▶ _What needs to be done_
According to the Form 8-K cover page for Mount Rainier Acquisition Corp., what telephone number, including area code, is given for the registrant?

▶ _Excerpt to read_
=-=-=
SECURITIES AND EXCHANGE COMMISSION

Washington, D.C. 20549

 

Form 8-K

 

CURRENT REPORT  

Pursuant to Section 13 or 15(d) of the Securities Exchange Act of 1934

 

June 19, 2022

Date of Report (Date of earliest event reported)

 

MOUNT RAINIER ACQUISITION CORP.

(Exact name of registrant as specified in its charter)

 

Delaware   001-40870   86-2029991
(State or other jurisdiction
of incorporation) 
  (Commission File Number)    (I.R.S. Employer
Identification No.) 

 

256 W. 38th Street, 15th Floor

New York, NY

  10018
(Address of Principal Executive Offices)    Zip Code

 

Registrant’s telephone number, including area code: (212) 785-4680

 

N/A

(Former name or former address, if changed since last report)
=-=-=
▶ _Given information_
ordered WSe₁.₅Te₀.₅ (P3m1), (0001) biaxial strain, ε = -3% by HSE06 -> computed direct band gap 1.874 eV
HfTa₃Rh₄ (Cm) by PBEsol -> density of states N(E) averaged over approximately EF ± 0.2 eV 0.780 states/eV per atom
SrLaPt2P2 (P-3m1) by HSE06 -> min. optical phonon freq. at Γ (imag. as negative) 66.41 cm⁻¹
Ti₆W₃NiPd₂ (Immm) by EAM (force field) -> polycrystalline transverse sound velocity 2.379 km s⁻¹, elastic-constant Debye temperature TD 312.7 K
CaAuCuGe₂ (I-4m2) by PBEsol -> V/N 18.5 A^3/atom
VMoNbS₆ (Cm), (001) in-plane biaxial strain of +2%, no out-of-plane cell relaxation by r2SCAN+D3(BJ) -> min. optical phonon freq. at Γ (imag. as negative) 117.7 cm⁻¹
TiCuAl (P4/nmm), on the lattice of VCuAl by r2SCAN-L -> density of states N(E) averaged over approximately EF ± 0.2 eV 0.758 states/eV per atom
AuCu (P-6m2) by PBEsol -> V/N 14.5 A^3/atom; vs lab value: AuCu (P4/mmm): volume = 14.39 Å³/atom (diffraction)
ScAl₄P₃Se₃ (Pmm2) by r2SCAN (remark: without LO-TO splitting) -> highest optical phonon frequency at Γ 439 cm⁻¹
HgZn₃Se₃Te (R3m) by Stillinger-Weber (force field) (remark: without LO-TO splitting) -> highest optical phonon frequency at Γ 321 cm⁻¹
cubic double perovskite Sr₂AlNbO₆ by r2SCAN -> a 7.787 Å, mass density 5.501 g/cm3, mean NN distance 2.087 Å, shortest Sr–X distance (X in the first shell) 2.753 Å, d_max from Sr to its first coordination shell 2.753 Å; vs lab value: a = 7.779 Å (295 K, X-ray powder diffraction)
SrLuCuS₃ (Cmcm) by PET-OMAD-S (machine-learned potential) -> V/N 20.4 A^3/atom; vs lab value: volume = 21.15 Å³/atom (298 K, diffraction)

Ni3Sn-type lanthanum trialuminide [P63/mmc, hexagonal]; PBEsol; volume 21.7 Å³ per atom
MgZnSc4O8 [R3m]; PET-MAD-S 1.6 (machine-learned potential); volume 11.8 Å³ per atom
wurtzite aluminum phosphide, external pressure of 1 GPa; PBEsol; volume 20.2 Å³ per atom
Mg2Lu3In [P-3m1, trigonal]; r2SCAN; volume 25.0 Å³ per atom
TaZrWMo [F-43m]; PBEsol; volume 17.2 Å³ per atom
KRb3Sr4As4 [I4mm]; r2SCAN; volume 39.3 Å³ per atom
PtAlSi [F-43m, cubic]; PBEsol+SOC; volume 16.2 Å³ per atom
ordered Ba0.5Ca0.5Mo2O4 [Amm2, orthorhombic]; HSE06; volume 11.7 Å³ per atom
Computed values

Zr2PdAu in P4/mmm / DFT (PBEsol) / bulk modulus B: 142 GPa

Calculated properties

r2SCAN gives Ta3Fe3C (Fd-3m) a volume per atom of 13 Å3/atom.
r²SCAN+rVV10 predicts that Fe(OH)Cl (Pc) has a ΔHf of -1.2 eV/atom.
=-=-=
▶ _Reply to the exercise_
(212) 785-4680